→ Work instruction 1
According to the news release on the Grocery Manufacturers Association case, which initiative were the funds in the "Defense of Brand" account used to oppose?
→ Work instruction 2
Check each statement against the news release on the Grocery Manufacturers Association case, answering yes if it agrees and no if it does not, and quote the words that decide it: (a) The judge granted the GMA's motion to dismiss the case. (b) Ferguson's lawsuit against the GMA was filed in October 2013. (c) The GMA filed its counter lawsuit in March 2014.

→ Text shown
#####

OLYMPIA — Thurston County Superior Court Judge Christine Schaller today ruled the state’s case against the Grocery Manufacturers Association (GMA) could move forward, rejecting the GMA’s motion to dismiss the case in its entirety on constitutional grounds.
“Today’s ruling is an important step in our work to hold the Grocery Manufacturers Association accountable for the largest campaign finance concealment case in Washington history,” Ferguson said. “We intend to send a strong message to all: If you want to engage in political campaigns in Washington, you have to play by the rules.”
Ferguson filed a lawsuit against the GMA in October 2013. The state alleged the GMA violated Washington’s campaign finance disclosure laws when it solicited and collected roughly $10.6 million from its members, placed those funds in a special “Defense of Brand” account and used them to oppose Initiative 522, all without disclosing the true source of the contributions.
In January 2014, the GMA filed a counter lawsuit alleging the state had unconstitutionally enforced campaign finance laws against it and requested the judge dismiss the case.

#####

→ Data block
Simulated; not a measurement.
{"formula": "VO2", "space_group": "P4_2/mnm", "property": "magnetic ground state among collinear orders", "method": {"name": "r²SCAN", "program": "dft", "known_error": "On oxides and halides that come out as metals without a U in our tests, it told rightly whether a magnet has a net moment or is an antiferromagnet in 25 of 44, and gave moments to 32 of 38 that have no magnetic order."}, "notes": ["The moments are spins alone, and a site's is that within a sphere whose radius is about 0.4 of its atom's shortest bond.", "The polarisation is averaged over about 0.1 eV.", "A measured crystal that otherwise matches it is reported with a distortion to a lower symmetry, which the calculated one lacks.", "A real form can lie above another if it is made at high pressure or temperature. DFT can also misrank two forms, as r²SCAN puts rutile above anatase, and hcp Co above bcc.", "Without a U, r²SCAN can turn an insulating oxide or halide with moments into a metal.", "r²SCAN can give a metal moments that are too large, or that the real one lacks, and can choose the wrong order."], "caution": "Some of these results are doubtful; see the notes after them.", "structure": {"cell": {"a": 4.54, "c": 2.83}, "sites": [["V", "2a", 0, 0, 0], ["O", "4f", 0.3002, 0.3002, 0]], "relaxed_in": "r²SCAN", "starting_structure": "a calculated one from the Materials Project"}, "values": {"magnetic_order": "ferromagnetic", "kind_of_order_is_decided_in_this_method": true, "net_moment_μB_per_formula_unit": 1.0, "magnetisation_T": 0.4, "site_moments_μB": {"V": 0.89, "O": -0.08}, "spin_polarisation_at_fermi_level_percent": 100, "whole_band_gap_of_the_insulating_spin_eV": 2.23, "list_of_orders": [{"order": "parallel spins", "energy_meV_per_magnetic_atom": 0}, {"order": "spins opposed in none of the V–V pairs at 2.83 Å, 1/4 at 3.51 Å and half at 4.54 Å", "energy_meV_per_magnetic_atom": 51}, {"order": "spins opposed in half of the V–V pairs at 2.83 Å, 1/4 at 3.51 Å and 1/4 at 4.54 Å", "energy_meV_per_magnetic_atom": 77}, {"order": "spins opposed in none of the V–V pairs at 2.83 Å, half at 3.51 Å and all at 4.54 Å", "energy_meV_per_magnetic_atom": 87}, {"order": "spins opposed in all of the V–V pairs at 2.83 Å, half at 3.51 Å and all at 4.54 Å (0.7 μB on V)", "energy_meV_per_magnetic_atom": 121}]}, "measured": ["Measurements find no magnetic order, down to 10 K, by magnetic susceptibility, on a polycrystal, for the crystal whose published structure has space group P2_1/c (Zhang et al., Scientific Reports, 2018)."], "ground_state": {"method": "r²SCAN", "program": "dft", "energy_above_hull_meV_per_atom": 14}, "notes_on_the_results": {"notes": ["By their coarse meshes of k-points, the list's energies can be several meV off.", "The crystal's relaxation began in space group C2/m with 12 atoms in the primitive cell, and ended within 0.03 Å of the higher symmetry of space group P4_2/mnm.", "The crystal lies 14 meV per atom above another structure of this formula, a measured one (COD 1530870) in space group C2/m.", "This is the lowest state found from 19 collinear starts. The list's distances and energies, per V, are from rougher runs with fewer k-points, on the structure relaxed from parallel spins. With the two compared states relaxed and with the full k-points, the best other state lies 11.1 meV per V higher. The best other state turns over less often than the simplest orders do, as with two layers up and two down. Against parallel spins, one of the simplest lies at +57 meV per V with the full k-points, and any that had only a rougher run may lie lower. The list leaves out further states, from +93 up.", "It is a half-metal, with its gap in the minority spin."]}}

["O", 0.0483, 0.2671, 0.7041], ["O", 0.6213, 0.6536, 0.7944], ["O", 0.495, 0.868, 0.8587], ["O", 0.043, 0.686, 0.6922], ["O", 0.2559, 0.4029, 0.7409], ["O", 0.0155, 0.5205, 0.6468], ["O", 0.6877, 0.2179, 0.912], ["O", 0.8601, 0.9562, 0.6872], ["O", 0.3261, 0.1659, 0.959], ["O", 0.9718, 0.5083, 0.9635], ["O", 0.1361, 0.745, 0.8142], ["Si", 0.5193, 0.6785, 0.9473], ["Si", 0.3747, 0.3695, 0.7267], ["Hf", 0.012, 0.8571, 0.6648], ["N", 0.5189, 0.5097, 0.7386], ["O", 0.7891, 0.6996, 0.9138], ["N", 0.7851, 0.1511, 0.9599], ["Si", 0.2079, 0.9289, 0.8155], ["O", 0.5419, 0.1801, 0.7881], ["Hf", 0.3307, 0.1328, 0.6905], ["O", 0.1625, 0.8241, 0.6449], ["N", 0.1472, 0.9566, 0.6997], ["O", 0.1022, 0.3003, 0.9586], ["O", 0.5983, 0.4509, 0.9075], ["O", 0.3256, 0.2165, 0.7413], ["O", 0.8748, 0.7343, 0.8109], ["O", 0.6975, 0.7682, 0.724], ["Hf", 0.8111, 0.2063, 0.8802], ["Si", 0.1302, 0.4162, 0.7214], ["O", 0.5077, 0.0568, 0.9589], ["O", 0.8081, 0.3304, 0.6936], ["Si", 0.8479, 0.963, 0.8786], ["O", 0.1095, 0.7664, 0.7458], ["N", 0.6203, 0.964, 0.6986], ["O", 0.3899, 0.685, 0.9619], ["O", 0.3137, 0.8379, 0.7054], ["Hf", 0.4177, 0.3322, 0.9305], ["O", 0.3541, 0.6826, 0.7707], ["Si", 0.0886, 0.6275, 0.9428], ["O", 0.177, 0.5533, 0.9296], ["Si", 0.1381, 0.3868, 0.927], ["N", 0.3629, 0.6854, 0.6445], ["N", 0.6597, 0.3377, 0.9587], ["O", 0.5023, 0.5205, 0.9587], ["Si", 0.7457, 0.6169, 0.7928], ["N", 0.0469, 0.2455, 0.7898], ["O", 0.9864, 0.9901, 0.9592], ["Hf", 0.0353, 0.2554, 0.8348], ["N", 0.9104, 0.3563, 0.8457], ["O", 0.758, 0.0074, 0.9018], ["O", 0.471, 0.5097, 0.8559], ["O", 0.9678, 0.9892, 0.9037], ["N", 0.1884, 0.6773, 0.8754], ["Si", 0.4717, 0.0151, 0.7815], ["N", 0.3433, 0.3274, 0.6922], ["Hf", 0.6728, 0.157, 0.6716], ["Si", 0.4824, 0.9608, 0.7148], ["O", 0.2254, 0.2469, 0.8499], ["O", 0.1805, 0.3185, 0.6454], ["O", 0.8482, 0.6745, 0.9632], ["O", 0.4116, 0.9132, 0.9121], ["O", 0.0674, 0.5042, 0.7991], ["O", 0.361, 0.1614, 0.9047], ["O", 0.8304, 0.288, 0.7822], ["Hf", 0.4426, 0.5671, 0.7752], ["N", 0.8881, 0.0921, 0.8547], ["O", 0.5331, 0.9615, 0.8074], ["O", 0.7848, 0.628, 0.7583], ["O", 0.2056, 0.5369, 0.6965], ["N", 0.4686, 0.4952, 0.6443], ["N", 0.7918, 0.8028, 0.8622], ["Hf", 0.3887, 0.7557, 0.8916], ["N", 0.0274, 0.0179, 0.6436], ["O", 0.8568, 0.6723, 0.6462], ["N", 0.3473, 0.0075, 0.841], ["O", 0.1941, 0.0527, 0.7961], ["N", 0.9913, 0.2801, 0.9077], ["N", 0.0816, 0.9292, 0.8414], ["Hf", 0.1784, 0.6815, 0.7743], ["Si", 0.3297, 0.4132, 0.8385], ["Hf", 0.9879, 0.1482, 0.669], ["O", 0.5359, 0.0406, 0.6426], ["Hf", 0.0737, 0.5617, 0.8413], ["O", 0.6338, 0.1489, 0.8484], ["Si", 0.9983, 0.3624, 0.7772], ["Hf", 0.318, 0.9909, 0.9336], ["Si", 0.3355, 0.3378, 0.6565], ["Si", 0.4972, 0.9934, 0.8403], ["Hf", 0.8358, 0.4983, 0.675]]}, "structure_after_r2scan": {"lattice_angstrom": [[9.567, 5.524, 0.0], [-9.567, 5.524, 0.0], [0.0, 0.0, 46.357]], "sites_fractional": [["Ga", 0.003, 0.5019, 0.6069], ["Ga", 0.1712, 0.8341, 0.605], ["Ga", 0.0102, 0.0051, 0.6046], ["Ga", 0.1706, 0.3322, 0.6045], ["Ga", 0.3376, 0.6675, 0.6041], ["Ga", 0.3363, 0.1636, 0.6088], ["Ga", 0.4995, 0.4964, 0.6039], ["Ga", 0.6712, 0.8368, 0.5979], ["Ga", 0.5046, 0.0054, 0.6053], ["Ga", 0.6702, 0.3346, 0.6072], ["Ga", 0.8396, 0.6675, 0.6066], ["Ga", 0.8336, 0.1677, 0.606], ["N", 0.1697, 0.6661, 0.5916], ["N", 0.336, 0.0009, 0.5918], ["N", 0.1751, 0.1701, 0.5904], ["N", 0.3342, 0.5003, 0.5901], ["N", 0.5039, 0.837, 0.5906], ["N", 0.5041, 0.3322, 0.5921], ["N", 0.6704, 0.6671, 0.5923], ["N", 0.8386, 0.0041, 0.5913], ["N", 0.6731, 0.1718, 0.5911], ["N", 0.8372, 0.5012, 0.5923], ["N", 0.0028, 0.8332, 0.5912], ["N", 0.0024, 0.334, 0.593], ["Ga", 0.1663, 0.6664, 0.5495], ["Ga", 0.3333, 0.0011, 0.5498], ["Ga", 0.1691, 0.1676, 0.5492], ["Ga", 0.3327, 0.4995, 0.5487], ["Ga", 0.4987, 0.8342, 0.5483], ["Ga", 0.5001, 0.3315, 0.55], ["Ga", 0.6674, 0.6648, 0.5487], ["Ga", 0.8362, 0.0029, 0.5485], ["Ga", 0.6678, 0.1682, 0.5495], ["Ga", 0.8336, 0.4995, 0.55], ["Ga", 0.0004, 0.8331, 0.5494], ["Ga", 0.0006, 0.334, 0.55], ["N", 0.0, 0.5, 0.5354], ["N", 0.1667, 0.8333, 0.5354], ["N", 0.0, 0.0, 0.5354], ["N", 0.1667, 0.3333, 0.5354], ["N", 0.3333, 0.6667, 0.5354], ["N", 0.3333, 0.1667, 0.5354], ["N", 0.5, 0.5, 0.5354], ["N", 0.6667, 0.8333, 0.5354], ["N", 0.5, 0.0, 0.5354], ["N", 0.6667, 0.3333, 0.5354], ["N", 0.8333, 0.6667, 0.5354], ["N", 0.8333, 0.1667, 0.5354], ["Ga", 0.0, 0.5, 0.4932], ["Ga", 0.1667, 0.8333, 0.4932], ["Ga", 0.0, 0.0, 0.4932], ["Ga", 0.1667, 0.3333, 0.4932], ["Ga", 0.3333, 0.6667, 0.4932], ["Ga", 0.3333, 0.1667, 0.4932], ["Ga", 0.5, 0.5, 0.4932], ["Ga", 0.6667, 0.8333, 0.4932], ["Ga", 0.5, 0.0, 0.4932], ["Ga", 0.6667, 0.3333, 0.4932], ["Ga", 0.8333, 0.6667, 0.4932], ["Ga", 0.8333, 0.1667, 0.4932], ["N", 0.1667, 0.6667, 0.4794], ["N", 0.3333, 1.0, 0.4794], ["N", 0.1667, 0.1667, 0.4794], ["N", 0.3333, 0.5, 0.4794], ["N", 0.5, 0.8333, 0.4794], ["N", 0.5, 0.3333, 0.4794], ["N", 0.6667, 0.6667, 0.4794], ["N", 0.8333, 1.0, 0.4794], ["N", 0.6667, 0.1667, 0.4794], ["N", 0.8333, 0.5, 0.4794], ["N", 0.0, 0.8333, 0.4794], ["N", 1.0, 0.3333, 0.4794], ["Ga", 0.1667, 0.6667, 0.4372], ["Ga", 0.3333, 1.0, 0.4372], ["Ga", 0.1667, 0.1667, 0.4372], ["Ga", 0.3333, 0.5, 0.4372], ["Ga", 0.5, 0.8333, 0.4372], ["Ga", 0.5, 0.3333, 0.4372], ["Ga", 0.6667, 0.6667, 0.4372], ["Ga", 0.8333, 1.0, 0.4372], ["Ga", 0.6667, 0.1667, 0.4372], ["Ga", 0.8333, 0.5, 0.4372], ["Ga", 0.0, 0.8333, 0.4372], ["Ga", 1.0, 0.3333, 0.4372], ["N", 0.0, 0.5, 0.4234], ["N", 0.1667, 0.8333, 0.4234], ["N", 0.0, 0.0, 0.4234], ["N", 0.1667, 0.3333, 0.4234], ["N", 0.3333, 0.6667, 0.4234], ["N", 0.3333, 0.1667, 0.4234], ["N", 0.5, 0.5, 0.4234], ["N", 0.6667, 0.8333, 0.4234], ["N", 0.5, 0.0, 0.4234], ["N", 0.6667, 0.3333, 0.4234], ["N", 0.8333, 0.6667, 0.4234], ["N", 0.8333, 0.1667, 0.4234], ["Ga", 0.0, 0.5, 0.3812], ["Ga", 0.1667, 0.8333, 0.3812], ["Ga", 0.0, 0.0, 0.3812], ["Ga", 0.1667, 0.3333, 0.3812], ["Ga", 0.3333, 0.6667, 0.3812], ["Ga", 0.3333, 0.1667, 0.3812], ["Ga", 0.5, 0.5, 0.3812], ["Ga", 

lie between.", "The hybrid's gaps of these glasses can miss those of real films by about 2 eV either way. Silica's is 9.9 eV against a measured 8.9 (Afanas'ev and Stesmans, 2000), and MgO's barriers on GaN are 2.3 eV for holes and 0.1 for electrons, against a measured 1.2 and 2.8 (Supardan and colleagues, 2019)."], "quench_ps": 13.8, "partly_crystallised": false, "strongest_bragg_peak_of_the_cations": 0.392, "barriers_ev": {"electrons": 1.709, "holes": 0.948}, "r2scan_gap_at_one_k_point_ev": 2.18, "largest_force_left_ev_angstrom": 0.054, "structure_from_learned_potential": {"lattice_angstrom": [[9.567, 5.524, 0.0], [-9.567, 5.524, 0.0], [0.0, 0.0, 47.901]], "sites_fractional": [["Ga", 0.005, 0.5016, 0.5848], ["Ga", 0.174, 0.834, 0.5867], ["Ga", 0.0034, 0.9991, 0.5855], ["Ga", 0.1704, 0.3328, 0.5877], ["Ga", 0.3421, 0.6711, 0.5877], ["Ga", 0.3386, 0.1651, 0.587], ["Ga", 0.5004, 0.4984, 0.5846], ["Ga", 0.6718, 0.8322, 0.5868], ["Ga", 0.5119, 0.0009, 0.5837], ["Ga", 0.6695, 0.3326, 0.5865], ["Ga", 0.8373, 0.6688, 0.5816], ["Ga", 0.8405, 0.1688, 0.5869], ["N", 0.1741, 0.6687, 0.573], ["N", 0.3403, 0.0004, 0.5728], ["N", 0.1722, 0.1682, 0.5736], ["N", 0.333, 0.5006, 0.5732], ["N", 0.5054, 0.8308, 0.5721], ["N", 0.5028, 0.3314, 0.5726], ["N", 0.667, 0.6655, 0.5713], ["N", 0.8366, 0.0, 0.5728], ["N", 0.6757, 0.1707, 0.572], ["N", 0.8365, 0.4985, 0.5718], ["N", 0.0091, 0.8362, 0.5717], ["N", 0.0065, 0.3346, 0.5729], ["Ga", 0.1682, 0.6674, 0.5319], ["Ga", 0.3338, 0.0001, 0.5319], ["Ga", 0.1678, 0.1674, 0.5322], ["Ga", 0.3324, 0.5002, 0.5321], ["Ga", 0.5004, 0.8321, 0.5315], ["Ga", 0.5004, 0.3326, 0.5318], ["Ga", 0.666, 0.6668, 0.531], ["Ga", 0.8332, 0.9999, 0.532], ["Ga", 0.6684, 0.1678, 0.5315], ["Ga", 0.8334, 0.4988, 0.5312], ["Ga", 0.0022, 0.8346, 0.5311], ["Ga", 0.001, 0.333, 0.5319], ["N", 0.0, 0.5, 0.5182], ["N", 0.1667, 0.8333, 0.5182], ["N", 0.0, 0.0, 0.5182], ["N", 0.1667, 0.3333, 0.5182], ["N", 0.3333, 0.6667, 0.5182], ["N", 0.3333, 0.1667, 0.5182], ["N", 0.5, 0.5, 0.5182], ["N", 0.6667, 0.8333, 0.5182], ["N", 0.5, 0.0, 0.5182], ["N", 0.6667, 0.3333, 0.5182], ["N", 0.8333, 0.6667, 0.5182], ["N", 0.8333, 0.1667, 0.5182], ["Ga", 0.0, 0.5, 0.4773], ["Ga", 0.1667, 0.8333, 0.4773], ["Ga", 0.0, 0.0, 0.4773], ["Ga", 0.1667, 0.3333, 0.4773], ["Ga", 0.3333, 0.6667, 0.4773], ["Ga", 0.3333, 0.1667, 0.4773], ["Ga", 0.5, 0.5, 0.4773], ["Ga", 0.6667, 0.8333, 0.4773], ["Ga", 0.5, 0.0, 0.4773], ["Ga", 0.6667, 0.3333, 0.4773], ["Ga", 0.8333, 0.6667, 0.4773], ["Ga", 0.8333, 0.1667, 0.4773], ["N", 0.1667, 0.6667, 0.4639], ["N", 0.3333, 1.0, 0.4639], ["N", 0.1667, 0.1667, 0.4639], ["N", 0.3333, 0.5, 0.4639], ["N", 0.5, 0.8333, 0.4639], ["N", 0.5, 0.3333, 0.4639], ["N", 0.6667, 0.6667, 0.4639], ["N", 0.8333, 1.0, 0.4639], ["N", 0.6667, 0.1667, 0.4639], ["N", 0.8333, 0.5, 0.4639], ["N", 0.0, 0.8333, 0.4639], ["N", 1.0, 0.3333, 0.4639], ["Ga", 0.1667, 0.6667, 0.4231], ["Ga", 0.3333, 1.0, 0.4231], ["Ga", 0.1667, 0.1667, 0.4231], ["Ga", 0.3333, 0.5, 0.4231], ["Ga", 0.5, 0.8333, 0.4231], ["Ga", 0.5, 0.3333, 0.4231], ["Ga", 0.6667, 0.6667, 0.4231], ["Ga", 0.8333, 1.0, 0.4231], ["Ga", 0.6667, 0.1667, 0.4231], ["Ga", 0.8333, 0.5, 0.4231], ["Ga", 0.0, 0.8333, 0.4231], ["Ga", 1.0, 0.3333, 0.4231], ["N", 0.0, 0.5, 0.4097], ["N", 0.1667, 0.8333, 0.4097], ["N", 0.0, 0.0, 0.4097], ["N", 0.1667, 0.3333, 0.4097], ["N", 0.3333, 0.6667, 0.4097], ["N", 0.3333, 0.1667, 0.4097], ["N", 0.5, 0.5, 0.4097], ["N", 0.6667, 0.8333, 0.4097], ["N", 0.5, 0.0, 0.4097], ["N", 0.6667, 0.3333,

#####

→ Result 1
Initiative 522.

→ Result 2
(a) No: "rejecting the GMA’s motion to dismiss the case in its entirety on constitutional grounds". (b) Yes: "Ferguson filed a lawsuit against the GMA in October 2013". (c) No: "In January 2014, the GMA filed a counter lawsuit".